- What is needed:
Using the Web-SIG message about HTML parsers and DOM, answer these questions.
1. What can tidy convert invalid HTML to?
2. Which existing module does Simon Willison ask about using, possibly in extended form, to create a DOM tree?
3. Which two existing things does the reply name after "the existing things, like"?

- Selected text:

• • • • •

[Web-SIG] HTML parsers and DOM; WWW::Mechanize work-alike

Tue Dec 2 11:13:22 EST 2003

Simon Willison spoo'd forth:
> Stuart Langridge wrote:
>> I don't see that tidy's ability to tidy HTML per se is useful, but I
>> think that it's very useful in that it can take invalid HTML and
>> convert it to valid XHTML. That way, we can get a DOM tree from invalid
>> HTML, which is very useful...
> 
> Is there any way we could get a DOM tree from invalid HTML using pure 
> Python tools? The HTML tools in the Python standard library at the 
> moment are all pure Python. Could we even use the existing sgmllib 
> module (or an extension of it) to create our own DOM tree from invalid HTML?

Presumably we could (the existing things, like HtmlLib or microdom do
it); I was just thinking of not having to implement it if we didn't have
to :)
I'm not all that hot on sgmllib, either -- parsing invalid HTML strikes
me as being pretty hard, since browsers have to try hard to do it. I
don't know, however, if the hard thing is *displaying* it right rather
than just *parsing* it.

• • • • •

- Available data:
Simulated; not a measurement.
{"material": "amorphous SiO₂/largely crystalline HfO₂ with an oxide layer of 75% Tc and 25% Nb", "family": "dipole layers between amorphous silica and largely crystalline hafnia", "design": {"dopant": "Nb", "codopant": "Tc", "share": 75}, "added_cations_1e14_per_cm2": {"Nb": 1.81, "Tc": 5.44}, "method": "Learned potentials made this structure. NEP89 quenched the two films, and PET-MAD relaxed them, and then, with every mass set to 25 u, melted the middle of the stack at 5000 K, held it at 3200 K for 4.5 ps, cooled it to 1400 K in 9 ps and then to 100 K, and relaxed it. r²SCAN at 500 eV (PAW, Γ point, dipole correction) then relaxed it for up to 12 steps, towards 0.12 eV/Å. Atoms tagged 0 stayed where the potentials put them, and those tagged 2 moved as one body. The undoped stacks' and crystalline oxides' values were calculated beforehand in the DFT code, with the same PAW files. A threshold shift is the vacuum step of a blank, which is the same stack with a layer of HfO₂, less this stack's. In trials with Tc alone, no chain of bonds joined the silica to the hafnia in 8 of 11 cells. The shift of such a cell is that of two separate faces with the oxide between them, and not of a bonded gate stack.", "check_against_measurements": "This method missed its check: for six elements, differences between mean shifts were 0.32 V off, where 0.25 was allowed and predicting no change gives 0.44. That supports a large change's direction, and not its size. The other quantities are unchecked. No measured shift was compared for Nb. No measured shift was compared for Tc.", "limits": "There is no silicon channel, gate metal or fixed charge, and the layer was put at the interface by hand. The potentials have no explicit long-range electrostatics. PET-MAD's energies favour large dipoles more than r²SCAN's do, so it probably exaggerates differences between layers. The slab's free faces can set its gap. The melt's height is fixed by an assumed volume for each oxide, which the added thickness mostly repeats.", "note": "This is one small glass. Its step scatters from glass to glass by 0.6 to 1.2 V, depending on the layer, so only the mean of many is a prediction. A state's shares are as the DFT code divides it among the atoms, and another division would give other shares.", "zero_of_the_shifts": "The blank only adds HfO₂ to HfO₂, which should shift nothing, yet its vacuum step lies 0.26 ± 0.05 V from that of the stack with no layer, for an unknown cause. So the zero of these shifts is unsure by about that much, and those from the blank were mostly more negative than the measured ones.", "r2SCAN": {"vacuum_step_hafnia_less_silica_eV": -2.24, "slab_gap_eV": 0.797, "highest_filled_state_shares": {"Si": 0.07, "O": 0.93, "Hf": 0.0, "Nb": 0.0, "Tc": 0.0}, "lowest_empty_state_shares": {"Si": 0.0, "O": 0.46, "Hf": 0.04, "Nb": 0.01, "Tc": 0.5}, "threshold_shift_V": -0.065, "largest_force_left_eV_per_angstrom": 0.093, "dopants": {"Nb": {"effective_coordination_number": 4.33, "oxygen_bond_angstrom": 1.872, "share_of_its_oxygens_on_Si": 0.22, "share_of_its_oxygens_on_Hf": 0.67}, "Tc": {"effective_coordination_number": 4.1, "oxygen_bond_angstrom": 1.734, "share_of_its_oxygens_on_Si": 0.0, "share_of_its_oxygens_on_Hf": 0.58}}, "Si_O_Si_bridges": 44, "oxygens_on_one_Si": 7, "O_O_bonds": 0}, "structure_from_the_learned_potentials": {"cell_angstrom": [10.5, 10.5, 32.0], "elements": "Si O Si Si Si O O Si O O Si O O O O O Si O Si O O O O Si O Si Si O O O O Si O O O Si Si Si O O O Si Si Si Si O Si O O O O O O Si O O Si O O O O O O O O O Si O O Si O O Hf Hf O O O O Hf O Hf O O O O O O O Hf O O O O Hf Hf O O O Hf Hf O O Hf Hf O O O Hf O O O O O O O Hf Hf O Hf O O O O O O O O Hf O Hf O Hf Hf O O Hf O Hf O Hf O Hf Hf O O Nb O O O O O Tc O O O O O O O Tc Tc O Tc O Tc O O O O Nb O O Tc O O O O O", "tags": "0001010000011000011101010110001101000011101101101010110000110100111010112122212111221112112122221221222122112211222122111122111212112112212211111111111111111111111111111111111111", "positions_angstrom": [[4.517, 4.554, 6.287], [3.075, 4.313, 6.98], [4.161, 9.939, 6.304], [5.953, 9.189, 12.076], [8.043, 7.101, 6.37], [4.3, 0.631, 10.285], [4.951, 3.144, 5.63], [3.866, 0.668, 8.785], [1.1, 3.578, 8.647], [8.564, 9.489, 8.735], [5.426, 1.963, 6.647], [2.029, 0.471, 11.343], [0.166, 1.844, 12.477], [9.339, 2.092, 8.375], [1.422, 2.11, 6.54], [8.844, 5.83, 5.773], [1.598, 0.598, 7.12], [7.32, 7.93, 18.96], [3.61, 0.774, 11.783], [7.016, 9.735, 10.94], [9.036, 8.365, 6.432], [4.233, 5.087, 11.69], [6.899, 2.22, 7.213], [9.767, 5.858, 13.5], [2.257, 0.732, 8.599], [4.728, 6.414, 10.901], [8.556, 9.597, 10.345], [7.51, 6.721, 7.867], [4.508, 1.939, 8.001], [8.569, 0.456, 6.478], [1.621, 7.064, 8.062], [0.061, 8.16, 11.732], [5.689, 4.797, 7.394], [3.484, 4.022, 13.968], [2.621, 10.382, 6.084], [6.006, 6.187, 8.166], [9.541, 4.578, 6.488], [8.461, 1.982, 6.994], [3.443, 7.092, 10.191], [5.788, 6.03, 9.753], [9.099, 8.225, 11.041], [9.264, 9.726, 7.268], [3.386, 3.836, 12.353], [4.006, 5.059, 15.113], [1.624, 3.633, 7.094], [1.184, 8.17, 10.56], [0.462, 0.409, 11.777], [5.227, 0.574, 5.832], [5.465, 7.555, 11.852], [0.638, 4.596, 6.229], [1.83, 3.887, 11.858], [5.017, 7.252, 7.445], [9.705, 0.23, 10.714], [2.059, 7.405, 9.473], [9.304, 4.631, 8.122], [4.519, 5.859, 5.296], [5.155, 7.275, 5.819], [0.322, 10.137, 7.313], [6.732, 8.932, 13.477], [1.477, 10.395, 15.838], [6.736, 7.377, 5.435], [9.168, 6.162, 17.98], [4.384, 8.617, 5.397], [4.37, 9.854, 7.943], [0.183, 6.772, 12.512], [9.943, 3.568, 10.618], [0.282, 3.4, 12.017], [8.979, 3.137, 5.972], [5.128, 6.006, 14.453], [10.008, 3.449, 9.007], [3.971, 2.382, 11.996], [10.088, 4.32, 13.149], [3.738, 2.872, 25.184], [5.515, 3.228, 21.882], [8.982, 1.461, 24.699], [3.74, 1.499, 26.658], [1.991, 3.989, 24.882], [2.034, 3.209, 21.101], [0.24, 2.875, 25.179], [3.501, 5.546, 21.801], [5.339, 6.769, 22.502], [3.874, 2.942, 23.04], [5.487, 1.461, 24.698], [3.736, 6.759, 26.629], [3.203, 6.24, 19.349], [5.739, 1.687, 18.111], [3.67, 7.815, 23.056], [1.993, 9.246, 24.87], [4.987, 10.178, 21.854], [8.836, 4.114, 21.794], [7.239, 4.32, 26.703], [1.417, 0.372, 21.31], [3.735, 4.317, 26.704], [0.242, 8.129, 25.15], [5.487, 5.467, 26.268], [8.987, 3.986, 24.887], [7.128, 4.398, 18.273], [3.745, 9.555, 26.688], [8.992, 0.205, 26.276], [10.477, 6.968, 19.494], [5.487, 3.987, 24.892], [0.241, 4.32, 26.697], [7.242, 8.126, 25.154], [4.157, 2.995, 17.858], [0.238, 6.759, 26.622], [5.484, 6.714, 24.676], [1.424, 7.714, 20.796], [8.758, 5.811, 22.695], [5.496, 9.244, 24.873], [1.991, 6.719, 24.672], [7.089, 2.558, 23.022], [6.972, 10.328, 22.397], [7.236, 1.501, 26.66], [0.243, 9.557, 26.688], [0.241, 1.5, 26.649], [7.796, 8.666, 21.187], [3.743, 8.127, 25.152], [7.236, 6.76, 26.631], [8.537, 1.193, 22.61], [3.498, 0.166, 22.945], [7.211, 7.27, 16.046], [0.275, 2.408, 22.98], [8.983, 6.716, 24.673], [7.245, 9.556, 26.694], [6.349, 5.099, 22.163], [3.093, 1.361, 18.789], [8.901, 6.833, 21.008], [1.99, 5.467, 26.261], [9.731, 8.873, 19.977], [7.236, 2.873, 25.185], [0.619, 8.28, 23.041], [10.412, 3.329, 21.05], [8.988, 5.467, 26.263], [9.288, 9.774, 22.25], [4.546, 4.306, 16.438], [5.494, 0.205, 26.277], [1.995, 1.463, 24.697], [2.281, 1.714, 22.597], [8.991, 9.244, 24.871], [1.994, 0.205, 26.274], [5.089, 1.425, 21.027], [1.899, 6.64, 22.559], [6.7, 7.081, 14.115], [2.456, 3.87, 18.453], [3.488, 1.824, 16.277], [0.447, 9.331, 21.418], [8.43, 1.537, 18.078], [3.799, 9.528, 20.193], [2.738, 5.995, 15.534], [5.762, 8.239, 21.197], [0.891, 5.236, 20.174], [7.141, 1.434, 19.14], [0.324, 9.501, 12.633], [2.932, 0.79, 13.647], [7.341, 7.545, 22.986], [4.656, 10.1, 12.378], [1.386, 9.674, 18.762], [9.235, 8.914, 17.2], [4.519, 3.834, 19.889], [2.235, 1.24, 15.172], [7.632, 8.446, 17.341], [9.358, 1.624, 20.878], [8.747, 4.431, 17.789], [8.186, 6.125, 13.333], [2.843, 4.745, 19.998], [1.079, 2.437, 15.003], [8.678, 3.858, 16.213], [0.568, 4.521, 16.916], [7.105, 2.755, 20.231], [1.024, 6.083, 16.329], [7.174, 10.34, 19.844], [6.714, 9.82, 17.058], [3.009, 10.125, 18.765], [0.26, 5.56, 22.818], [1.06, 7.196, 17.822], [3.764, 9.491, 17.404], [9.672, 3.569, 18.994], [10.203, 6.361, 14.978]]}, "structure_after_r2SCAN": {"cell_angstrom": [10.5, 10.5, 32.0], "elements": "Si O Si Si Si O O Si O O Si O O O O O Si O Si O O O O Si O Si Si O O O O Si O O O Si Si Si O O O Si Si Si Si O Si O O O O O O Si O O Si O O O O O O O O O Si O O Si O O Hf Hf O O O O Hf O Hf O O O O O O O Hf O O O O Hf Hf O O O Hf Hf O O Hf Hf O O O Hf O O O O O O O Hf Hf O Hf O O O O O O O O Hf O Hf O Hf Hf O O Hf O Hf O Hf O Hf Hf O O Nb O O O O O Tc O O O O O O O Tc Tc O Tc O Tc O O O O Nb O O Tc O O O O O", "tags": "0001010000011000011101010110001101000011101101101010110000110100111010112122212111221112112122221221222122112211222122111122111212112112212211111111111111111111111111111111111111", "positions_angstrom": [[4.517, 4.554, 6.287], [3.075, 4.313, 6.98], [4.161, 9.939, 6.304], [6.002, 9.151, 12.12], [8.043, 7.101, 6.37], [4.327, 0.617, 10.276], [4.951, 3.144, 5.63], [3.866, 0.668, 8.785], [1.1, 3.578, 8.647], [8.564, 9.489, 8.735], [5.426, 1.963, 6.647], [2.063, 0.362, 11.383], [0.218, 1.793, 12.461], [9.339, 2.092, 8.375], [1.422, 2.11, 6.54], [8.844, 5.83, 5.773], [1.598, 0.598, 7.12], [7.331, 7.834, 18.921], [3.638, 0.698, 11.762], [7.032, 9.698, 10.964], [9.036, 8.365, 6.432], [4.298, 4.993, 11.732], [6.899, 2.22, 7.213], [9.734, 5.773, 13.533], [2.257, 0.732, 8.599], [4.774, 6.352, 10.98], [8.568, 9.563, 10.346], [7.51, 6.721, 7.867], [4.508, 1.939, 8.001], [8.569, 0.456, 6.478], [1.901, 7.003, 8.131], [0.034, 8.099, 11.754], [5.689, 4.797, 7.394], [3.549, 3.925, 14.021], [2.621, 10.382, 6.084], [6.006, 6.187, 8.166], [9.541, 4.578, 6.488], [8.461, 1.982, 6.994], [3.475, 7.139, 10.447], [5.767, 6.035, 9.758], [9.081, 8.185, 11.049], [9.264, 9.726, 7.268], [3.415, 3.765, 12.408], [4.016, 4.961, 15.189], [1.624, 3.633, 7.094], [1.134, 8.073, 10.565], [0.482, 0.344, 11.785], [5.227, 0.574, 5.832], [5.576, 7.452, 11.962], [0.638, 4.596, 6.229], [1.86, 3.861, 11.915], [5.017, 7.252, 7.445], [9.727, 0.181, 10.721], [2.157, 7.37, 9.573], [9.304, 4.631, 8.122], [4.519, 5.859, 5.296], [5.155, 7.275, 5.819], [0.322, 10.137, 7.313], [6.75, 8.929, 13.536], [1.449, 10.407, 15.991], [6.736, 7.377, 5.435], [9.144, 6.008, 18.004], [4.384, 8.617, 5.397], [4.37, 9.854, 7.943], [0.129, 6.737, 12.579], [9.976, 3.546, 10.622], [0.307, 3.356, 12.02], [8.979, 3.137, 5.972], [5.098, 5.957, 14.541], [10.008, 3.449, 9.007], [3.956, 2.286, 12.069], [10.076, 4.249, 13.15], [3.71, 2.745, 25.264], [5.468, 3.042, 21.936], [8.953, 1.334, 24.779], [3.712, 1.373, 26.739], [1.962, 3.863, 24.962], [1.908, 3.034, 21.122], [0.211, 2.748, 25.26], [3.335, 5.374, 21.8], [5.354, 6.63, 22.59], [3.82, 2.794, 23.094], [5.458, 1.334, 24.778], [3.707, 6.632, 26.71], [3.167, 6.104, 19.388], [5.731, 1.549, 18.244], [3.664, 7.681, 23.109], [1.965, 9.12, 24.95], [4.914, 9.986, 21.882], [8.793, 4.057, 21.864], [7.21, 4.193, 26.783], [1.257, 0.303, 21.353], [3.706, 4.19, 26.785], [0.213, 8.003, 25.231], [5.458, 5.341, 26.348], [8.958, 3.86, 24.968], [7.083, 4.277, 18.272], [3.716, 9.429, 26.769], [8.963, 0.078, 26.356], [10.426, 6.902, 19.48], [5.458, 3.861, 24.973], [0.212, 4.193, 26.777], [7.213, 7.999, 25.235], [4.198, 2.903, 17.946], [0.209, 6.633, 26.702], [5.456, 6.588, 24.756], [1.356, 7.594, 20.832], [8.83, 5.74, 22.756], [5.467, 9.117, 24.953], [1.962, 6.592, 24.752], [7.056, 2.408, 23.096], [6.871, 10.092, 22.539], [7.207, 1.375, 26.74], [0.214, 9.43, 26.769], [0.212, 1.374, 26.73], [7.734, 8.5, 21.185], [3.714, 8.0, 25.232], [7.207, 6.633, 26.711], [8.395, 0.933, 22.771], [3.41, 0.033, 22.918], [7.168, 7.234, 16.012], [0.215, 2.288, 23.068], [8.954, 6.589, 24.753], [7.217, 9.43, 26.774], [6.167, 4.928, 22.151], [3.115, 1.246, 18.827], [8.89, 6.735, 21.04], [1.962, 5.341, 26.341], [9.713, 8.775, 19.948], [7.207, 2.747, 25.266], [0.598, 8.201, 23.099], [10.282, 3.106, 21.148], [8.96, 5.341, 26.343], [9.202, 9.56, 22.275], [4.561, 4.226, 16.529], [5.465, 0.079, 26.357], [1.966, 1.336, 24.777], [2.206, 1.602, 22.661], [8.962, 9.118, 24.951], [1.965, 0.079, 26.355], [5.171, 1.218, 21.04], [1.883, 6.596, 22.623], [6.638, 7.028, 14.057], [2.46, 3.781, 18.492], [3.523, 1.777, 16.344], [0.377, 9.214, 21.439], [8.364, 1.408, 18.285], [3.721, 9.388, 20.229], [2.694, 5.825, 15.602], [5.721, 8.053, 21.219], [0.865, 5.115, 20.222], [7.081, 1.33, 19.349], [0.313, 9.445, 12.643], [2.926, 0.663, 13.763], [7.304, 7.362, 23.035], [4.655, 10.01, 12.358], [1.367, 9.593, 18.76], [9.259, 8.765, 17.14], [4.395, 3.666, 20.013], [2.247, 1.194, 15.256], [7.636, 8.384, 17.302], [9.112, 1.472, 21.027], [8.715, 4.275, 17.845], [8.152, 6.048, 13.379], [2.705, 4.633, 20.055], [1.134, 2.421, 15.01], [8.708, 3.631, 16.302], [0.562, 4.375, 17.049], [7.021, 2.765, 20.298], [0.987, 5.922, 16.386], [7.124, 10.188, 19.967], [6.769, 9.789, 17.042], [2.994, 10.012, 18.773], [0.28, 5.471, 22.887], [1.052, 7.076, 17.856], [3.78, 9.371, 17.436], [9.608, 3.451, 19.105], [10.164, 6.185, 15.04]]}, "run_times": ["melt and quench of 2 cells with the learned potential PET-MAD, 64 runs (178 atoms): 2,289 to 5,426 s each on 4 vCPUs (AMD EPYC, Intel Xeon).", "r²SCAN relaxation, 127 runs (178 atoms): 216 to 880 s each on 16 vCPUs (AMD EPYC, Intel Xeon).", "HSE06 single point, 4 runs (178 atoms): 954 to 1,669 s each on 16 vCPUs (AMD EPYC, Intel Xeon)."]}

• • • • •

- Solution:
1. Tidy can convert invalid HTML to valid XHTML.
2. He asks about using the sgmllib module.
3. The reply names HtmlLib and microdom.